But the solution is painfully easy: you remove the data from your training set (ie, the source code), and re-train your model (recompile the executable).
Yes, it may cost you a lot of time and money to accomplish this, but such are the consequences of breaking the law. Maybe be extra careful about obeying laws going forward, eh?
It takes so.much money to retrain models tho...like the entire cost all over again ...and what if they find something else?
Crazy how murky the legalities are here ..just no caselaw to base anything on really
For people who don't know how machine learning works at a very high level
basically every input the AI is trained on or "sees" changes a set of weights (float type decimal numbers) and once the weights are changed you can't remove that input and change the weights back to what they were you can only keep changing them on new input
So we just let them break the law without penalty because it's hard and costly to redo the work that already broke the law? Nah, they can put time and money towards safeguards to prevent themselves from breaking the law if they want to try to make money off of this stuff.
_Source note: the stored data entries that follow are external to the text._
{"compound": "an O vacancy near the interface of monoclinic HfO2(001) on amorphous SiO2", "system": "1.5 Å into the monoclinic HfO2 from interface 1, total charge +2, reaction: H in the O vacancy + H on a nearby anion → the vacancy + H2", "method": "HISS + transition-state theory with a kT/h prefactor", "remark": "one path at one site in one model; not checked against measurements", "decadic logarithm of the forward rate constant in 1/s, corrected for zero-point energy, at 125 °C": -9.2, "decadic logarithm of the forward rate constant in 1/s, corrected for zero-point energy, at 400 °C": 0.1, "log10(k_rev/s⁻¹) with zero-point energy correction at 125 °C": 10.1, "log10(k_rev/s⁻¹) with zero-point energy correction at 400 °C": 11.5}
{"compound": "Al(N(CH3)2)Cp adsorbed on Al/Co-terminated CoAl(110)", "method": "rev-vdW-DF2", "remark": "this method missed its lab check", "formation energy referenced to solid Al and gas-phase CH4, NH3 and H2 [eV]": 4.58}
{"compound": "D88 Ti5Si3", "system": "geometry optimized at the r²SCAN level", "method": "HSE", "average Fermi velocity [×10⁵ m/s]": 3.89}
{"compound": "gas-phase DEA pathway from RhH(PF3) to the fragment anion PF3⁻ and its neutral counterpart RhH", "method": "PBE0-D3(BJ)//ωB97X-D3(BJ)", "remark": "not checked against measurements", "reaction threshold energy from thermochemistry at 0 K [eV]": 2.24}
{"compound": "gaseous HfCp2(OH)⁺", "system": "singlet, cation of: bis(cyclopentadienyl)(hydroxo)hafnium", "method": "ωB97X-D3(BJ)", "zero-point energy [eV]": 4.993}
{"compound": "amorphous SiO2 with 4.1 OH per nm²", "system": "reaction [C4H9O3P]H* + HfCp2Me2 → [C4H9O3P]Hf(C5H5)2Me* + CH4 (HfCp2Me2 = bis(cyclopentadienyl)dimethylhafnium) at a full inhibitor layer of butylphosphonic acid (bound by BuPO3H2 + OH* → PC4H10O3* + H2O; 3.4 per nm²), 1.45 nm² cell", "method": "r2SCAN+rVV10", "remark": "not checked against measurements; one patch of a glass that a learned potential made; the slab has a lower form", "transition-state energy relative to the separated reactants [eV]": -0.14, "E_TS − E_IS, with the adsorbed state as initial state (IS) [eV]": 0.70, "energy change of reaction from isolated reactants to adsorbed products [eV]": -2.02, "reaction energy from the separated reactants to the separated products [eV]": -2.11}
{"compound": "InGaZnO4 (amorphous, bare surface)", "system": "surface O atom (bonded to 2 Ga and Zn; 3.1 Å below the surface's top heavy atom)", "method": "r2SCAN ΔSCF on r2SCAN+rVV10 geometries", "remark": "its lab check passed, but had no case like this; one small patch, and a learned potential made the glass", "O 1s CEBE (vs. vacuum, calibrated to one measured line) [eV]": 536.43, "ΔE_B(O 1s) relative to the substrate line [eV]": 0.40, "O 1s initial-state shift vs. the substrate line [eV]": 0.19, "final-state (screening) contribution to the O 1s binding energy shift from the substrate line [eV]": 0.21}
{"compound": "amorphous In-Ga-Zn oxide (In:Ga:Zn = 2:1:1)", "system": "O atom (bonded to 3 In and 1 Zn; 3.94 Å from the defect) at an O vacancy (charge 0; the missing O was bonded to 2 In, 1 Ga and 1 Zn; nearest metals Ga at 1.7 Å, In at 2.0 Å, In at 2.2 Å, Zn at 2.2 Å and Zn at 3.1 Å)", "method": "LAK on r2SCAN geometries", "remark": "such values missed their lab check; a learned potential made the glass; it may ionize in a larger cell", "nuclear quadrupole coupling constant C_Q of ¹⁷O [MHz]": -1.43}
{"compound": "baddeleyite-type HfO2", "system": "interstitial Ir atom, μ_tot(q = 0) = 1 μB, μ_tot(q = -1) = 0 μB, q = -1 in a metastable atomic configuration", "method": "r²SCAN", "remark": "one charge is never the lowest (negative U); such values missed their lab check", "Franck–Condon energy E_FC in final charge state 0, from the ground-state geometry of initial charge state -1 [eV]": 1.25, "electron–phonon coupling strength (Huang–Rhys factor) in charge state 0, from the geometry of charge state -1": 43, "energy of the effective phonon mode at charge 0, 1D configuration coordinate for the 0/-1 transition [meV]": 25, "Franck–Condon energy E_FC in final charge state -1, from the ground-state geometry of initial charge state 0 [eV]": 1.27, "electron–phonon coupling strength (Huang–Rhys factor) in charge state -1, from the geometry of charge state 0": 40, "energy of the effective phonon mode at charge -1, 1D configuration coordinate for the 0/-1 transition [meV]": 27}
{"compound": "AlIr", "space_group": "Pm-3m", "system": "interstitial H diffusion, tunneling neglected", "method": "r2SCAN + harmonic transition-state theory", "remark": "not checked against measurements; the real crystal is probably full of vacancies, unlike this ideal one; most of the impurity would be trapped at vacancies, so a measured diffusivity would be lower", "common logarithm of the diffusion constant in m² s⁻¹ at 100 °C": -14.9, "common logarithm of the diffusion constant in m² s⁻¹ at 400 °C": -11.0, "common logarithm of the diffusion constant in m² s⁻¹ at 800 °C": -9.2, "activation energy for diffusion from the Arrhenius slope at 400 °C [eV]": 0.65, "log10 D_0 (D_0 in m²/s, T = 400 °C)": -6.2}
{"compound": "gas-phase oxidative addition of SiH4 to Rh(Me-amd)(CO) to give RhH(Me-amd)(SiH3)(CO)", "system": "Me-amd: N,N'-dimethylacetamidinate", "method": "r2SCAN-D4//ωB97X-D3(BJ)", "remark": "the same calculation in ωB97M-V missed its lab check on transition metals' reaction enthalpies; the bond is only partly broken in the product", "H(products) − H(reactants) at 298 K [kJ/mol]": -179.7}
{"compound": "rutile TiO2 codoped with 2 Sc_Ti and 1 Mo_Ti per 8 f.u.", "system": "lowest-energy ordering found, stress-free Imm2 structure, ideal rutile setting with a ≤ b", "method": "GGA-PBEsol", "remark": "not checked against measurements", "unit cell parameter a [Å]": 4.673, "lattice parameter b [Å]": 4.673, "c-axis lattice constant [Å]": 3.030, "V per formula unit [Å^3]": 33.05, "maximum absolute deviation of the lattice angles α, β, γ from 90° [degrees]": 2.7}
{"compound": "bare Pnma-NiSi(010) (shortest cell edge along b)", "system": "O atom (bonded to N, and to Si of the surface) of intact adsorbed N2O, adsorbed at an areal density of 0.89/nm²", "method": "RPBE ΔSCF on r2SCAN+rVV10 geometries", "remark": "not checked against measurements; the thin slab distorts; the surface is metastable, as it has a lower form; at best metastable, as a reacted form is lower; a bond of the surface opens", "O 1s core-level shift (CLS) from O bound to N in gas-phase N2O after conversion to the vacuum scale by adding the adsorbate-free surface's work function [eV]": -6.04}
{"compound": "amorphous gallium zinc oxide with an atomic Ga:Zn ratio of 1:5", "system": "H atom (neighbours Zn at 1.77 Å (which has 4 O), Zn at 1.83 Å (3 O); nearest O at 2.49 and 2.50 Å) with the most spin in its sphere at interstitial H (charge 0; as H on metal; nearest metals Zn at 1.8 Å, Zn at 1.8 Å, Zn at 2.6 Å, Zn at 2.7 Å and Zn at 3.1 Å)", "method": "HSE06 on r2SCAN geometries", "remark": "a learned potential made the glass; the structure isn't a minimum in HSE06; this form is never the stable one in HSE06", "A_iso(¹H) [MHz]": 796, "smallest-magnitude eigenvalue of the ¹H hyperfine matrix [MHz]": 794, "¹H hyperfine coupling tensor principal component (intermediate in magnitude) [MHz]": 796, "largest-magnitude principal value of the ¹H hyperfine tensor [MHz]": 799}
{"compound": "gaseous SiCpCl3", "system": "name: trichloro(cyclopentadienyl)silane", "method": "ωB97M-V//ωB97X-D3(BJ)", "Cl 3p contribution to the orbital occupied by the extra electron at the optimized anion geometry [%]": 35, "Si 3p contribution to the orbital occupied by the extra electron at the optimized anion geometry [%]": 28, "Si 3s contribution to the orbital occupied by the extra electron at the optimized anion geometry [%]": 26, "C 2p contribution to the orbital occupied by the extra electron at the optimized anion geometry [%]": 4, "weight of the relaxed anion's excess-electron orbital outside the span of the occupied free-atom shells [%]": 4, "excess-electron orbital RMS radius (optimised anion) [Å]": 2.1}
{"compound": "NiAs-type NiBi", "space_group": "P63/mmc", "method": "LAK", "remark": "not checked against measurements", "specific Sharvin conductance, (0001) plane [×10¹⁵ S/m²]": 0.804, "specific Sharvin conductance, (10-10) plane [×10¹⁵ S/m²]": 0.834, "specific Sharvin conductance, (11-20) plane [×10¹⁵ S/m²]": 0.855, "specific Sharvin conductance, (10-11) plane [×10¹⁵ S/m²]": 0.812, "orientation-averaged ballistic conductance per unit area [×10¹⁵ S/m²]": 0.813}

No one has established that they've broken the law in any way, though. Authors are upset but it's unclear if they can prove they were damaged in some way or that the companies in question are even liable for anything.
Remember,the burden of proof is on the plaintiff not these companies if a suit is brought.
I'm european. I have a right to be forgotten.
The "safeguard" would be "no PII in training data, ever". Which is fine by me, but that's what it really means. Retraining a large dataset every time a GDPR request comes in is completely infeasible.